DUBLIN, Ohio (WCMH) — Silicon Valley might be the tech-hub of the nation, but the next wave of innovation in the country could happen right here in Central Ohio.

“When we think, ‘Why here?’ versus, ‘Why?’ some of the other economies, some of the other cities, it’s really the ecosystem that we promote,” explains Jake Kaufman from Adept Marketing.

Dublin and Marysville are connected by a 35-mile stretch of highway. But the US-33 corridor is more than a link between two cities — it connects a shared vision of the future.

“This high-tech corridor is something that really underlines the importance of this northwest quadrant to the Columbus region,” says Eric Phillips, the Director of Economic Development for Union County.

Area leaders refer to it as the “33 Smart Mobility Corridor.” What makes it “Smart,” are the 423 strands of fiber and roadside technology along that stretch.

“That fiber along the corridor is a significant investment, and it really is the foundation to all of this technology that’s able to be tested,” says Megan O’Callaghan, who serves as the Deputy City Manager and Chief Finance and Development Officer for the City of Dublin.

It all started as a broadband project five years ago. But now, their efforts have propelled the region into, what they say, could be the next Silicon Valley.

“There’s a high sector of tech talent here. Lots of engineering talent, STEM talent. Great industry exists in this territory, in this region,” Kaufman adds.

Leaders from different areas in the region formed a Council of Governments.

They tasked Adept Marketing with developing a brand that would promote the region’s commitment to future innovation.

They call it “The Beta District” — a nod to the types of engineering and tech-driven companies the region wants to attract.

“We want to invite companies from all over the world to come and do testing, and then hopefully they will find Dublin to be home,” O’Callaghan describes.

The U.S. 33 corridor is home to more than 70 automotive companies and produces more cars annually than another other corridor in the state.

“Over $100 million dollars has been invested into smart technologies,” according to Phillips, who says that the region’s automotive success is about much more than vehicle manufacturing.

For example, through the growing research and development sector, technology being tested at intersections and roundabouts could mean more safety communication between cars.

It can even study parking habits.

“Great opportunity here to test that technology in the real world, and then validate that technology in front of those companies,” Kaufman encourages.

But the future of the area goes behind cars and vehicle technology.

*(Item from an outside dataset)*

r2SCAN+rVV10//rev-vdW-DF2 predicts that the elementary step CH3C(CH)CH2* + * → CH3C(C)CH2* + H* on Al3Ta(110) with Al termination (remark: the same calculation in rev-vdW-DF2 missed its lab check) has a transition-state energy relative to the adsorbed reactant of 0.77 eV. RPBE//rev-vdW-DF2 predicts that conversion of the ring species cyclo[CCH(O)CHCHCHCH]* to cyclo[CCCH(O)CHCHCH]* with release of H* onto Rh(211) has a transition-state energy relative to the adsorbed reactant of 0.55 eV. RPBE//rev-vdW-DF2 gives the reaction NH2NH* → NH2N* + H* on Cu(111) a transition-state energy relative to the adsorbed reactant of 1.42 eV. rev-vdW-DF2 gives the reaction SiHI* → SiH* + I* on Si-terminated CoSi2(111) (remark: this method missed its lab check) a transition-state energy relative to the adsorbed reactant of 0.36 eV. optB88-vdW//rev-vdW-DF2 gives Al(CH3)2(a) → Al(CH3)(a) + CH3(a) at the Al-terminated RuAl(100) surface (remark: the same calculation in rev-vdW-DF2 missed its lab check) a transition-state energy relative to the adsorbed reactant of 0.55 eV. r2SCAN+rVV10//rev-vdW-DF2 gives NBN* → BN* + N* on Ru(10-15) (remark: the same calculation in rev-vdW-DF2 missed its lab check; the barrier may be too low, as DFT didn't follow the whole path) a transition-state energy relative to the adsorbed reactant of 1.17 eV. rev-vdW-DF2 gives BBB* → B2* + B* on Co/Si-terminated CoSi(100) (remark: this method missed its lab check; the surface itself rearranges; an adsorbed atom has sunk below the surface; the saddle has no imaginary mode on a rigid slab) a transition-state energy relative to the adsorbed reactant of 0.96 eV. optB88-vdW//rev-vdW-DF2 predicts that Ta(CH3)3(a) → Ta(CH3)2(a) + CH3(a) at the Si-terminated TaSi2(10-12) surface (remark: the same calculation in rev-vdW-DF2 missed its lab check; the surface itself rearranges) has a transition-state energy relative to the adsorbed reactant of 0.46 eV. rev-vdW-DF2 predicts that the reaction Mo(NH2)Cl4* → MoCl4* + NH2* on Mo/N-terminated β-Mo2N(001) (remark: this method missed its lab check) has a transition-state energy relative to the adsorbed reactant of 0.84 eV. r2SCAN+rVV10//rev-vdW-DF2 gives the elementary step CH3CHCH* → CH3CCH* + H* over the silicon-terminated (021) facet of C49-phase TiSi2 (axis convention a < c < b) (remark: the same calculation in rev-vdW-DF2 missed its lab check) a transition-state energy relative to the adsorbed reactant of 1.03 eV. RPBE//rev-vdW-DF2 gives the reaction AlCl2I* → AlCl2* + I* on Al/Sc-terminated Al3Sc(111) a transition-state energy relative to the adsorbed reactant of 0.11 eV and a transition-state level on the energy profile, with the gas-phase reactant as zero of -1.08 eV. RPBE//rev-vdW-DF2 predicts that TiCl4* ⟶ TiCl3* + Cl* at the Al-terminated (110) facet of γ-phase TiAl has a transition-state energy relative to the adsorbed reactant of 0.47 eV and a transition-state level on the energy profile, with the gas-phase reactant as zero of -0.81 eV. r2SCAN+rVV10//rev-vdW-DF2 gives the reaction PhEt* → cyclo[C(CHCH3)CHCHCHCHCH]* + H* on Mo(110) (PhEt: ethylbenzene) (remark: the same calculation in rev-vdW-DF2 missed its lab check) a transition-state energy relative to the adsorbed reactant of 0.17 eV and a transition-state level on the energy profile, with the gas-phase reactant as zero of -2.77 eV. optB88-vdW//rev-vdW-DF2 gives CNC(CH3)NCO(ads) → CH3C(N)NC(ads) + CO(ads) on Ir(111) (remark: the same calculation in rev-vdW-DF2 missed its lab check) a transition-state energy relative to the adsorbed reactant of 0.64 eV. optB88-vdW//rev-vdW-DF2 gives CH3CHC* → CH2CHC* + H* on Ni/Si-terminated NiSi(111) (remark: the same calculation in rev-vdW-DF2 missed its lab check) a transition-state energy relative to the adsorbed reactant of 1.23 eV. rev-vdW-DF2 predicts that the surface reaction H2O_ads → OH_ads + H_ads on tetragonal MoSi2(110) terminated by both Mo and Si atoms (remark: this method missed its lab check) has a transition-state energy relative to the adsorbed reactant of 0.98 eV and a transition-state level on the energy profile, with the gas-phase reactant as zero of 0.27 eV. optB88-vdW//rev-vdW-DF2 gives the reaction Ta(N(CH3)2)5(NH2)* → Ta(N(CH3)2)5(NH)* + H* on N-terminated ε-TaN(10-11) (remark: the same calculation in rev-vdW-DF2 missed its lab check) a transition-state energy relative to the adsorbed reactant of 0.87 eV. optB88-vdW//rev-vdW-DF2 gives the elementary step AlBr2Cl* + * → AlBr2* + Cl* on Al3Ti(110) with Al termination (remark: the same calculation in rev-vdW-DF2 missed its lab check) a transition-state energy relative to the adsorbed reactant of 0.20 eV and a transition-state level on the energy profile, with the gas-phase reactant as zero of -1.94 eV. RPBE//rev-vdW-DF2 predicts that the reaction NiO* → Ni* + O* on Ni(111) (remark: the saddle has no imaginary mode on a rigid slab) has a transition-state energy relative to the adsorbed reactant of 0.07 eV. r2SCAN+rVV10//rev-vdW-DF2 predicts that the reaction CH2OH* → HCHO* + H* on Al/Ir-terminated IrAl(110) (remark: the same calculation in rev-vdW-DF2 missed its lab check) has a transition-state energy relative to the adsorbed reactant of 0.50 eV. r2SCAN+rVV10//rev-vdW-DF2 predicts that Ti(HI)(NH)I(a) → Ti(NH)I(a) + HI(a), TiN(100), N/Ti termination (remark: the same calculation in rev-vdW-DF2 missed its lab check; the top lies below the separated reactants or products) has a transition-state energy relative to the adsorbed reactant of 0.20 eV. RPBE//rev-vdW-DF2 predicts that the reaction CH3NH2* → CH3* + NH2* on Si-terminated Mo3Si(110) has a transition-state energy relative to the adsorbed reactant of 2.19 eV and a transition-state level on the energy profile, with the gas-phase reactant as zero of 1.57 eV. optB88-vdW//rev-vdW-DF2 gives the surface reaction CH3C(O)CHC(CH2)O* → CH3C(O)CHCCH2* + O* on the Si-terminated PtSi(011) surface (axes b < a < c) (remark: the same calculation in rev-vdW-DF2 missed its lab check) a transition-state energy relative to the adsorbed reactant of 1.33 eV. rev-vdW-DF2 predicts that the reaction Ni(CH2CHCH)(Cp)* → Ni(Cp)* + CH2CHCH* on Si-terminated NiSi2(111) (remark: this method missed its lab check; DFT didn't follow the whole path) has a transition-state energy relative to the adsorbed reactant of 0.17 eV.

Dublin residents experience the movement everyday through the city’s responsive technology app, which provides two-way communication for residents with the city.

As well as through the Dublink broadband network, that was expanded to serve those in outlying areas.
For area leaders like O’Callaghan, it’s all building unbreakable connections– a theme for their growing city.

“Connected goes to those partnerships, it goes to making connections between the vehicles, it goes to communicating and engaging with our residents,” O’Callaghan says.

And through creating lasting economic stability, the sky is the limit for The Beta District.

“Creating an ecosystem like this to be supportive of our existing companies is so important, but also to attract new partners and businesses going forward,” says Phillips.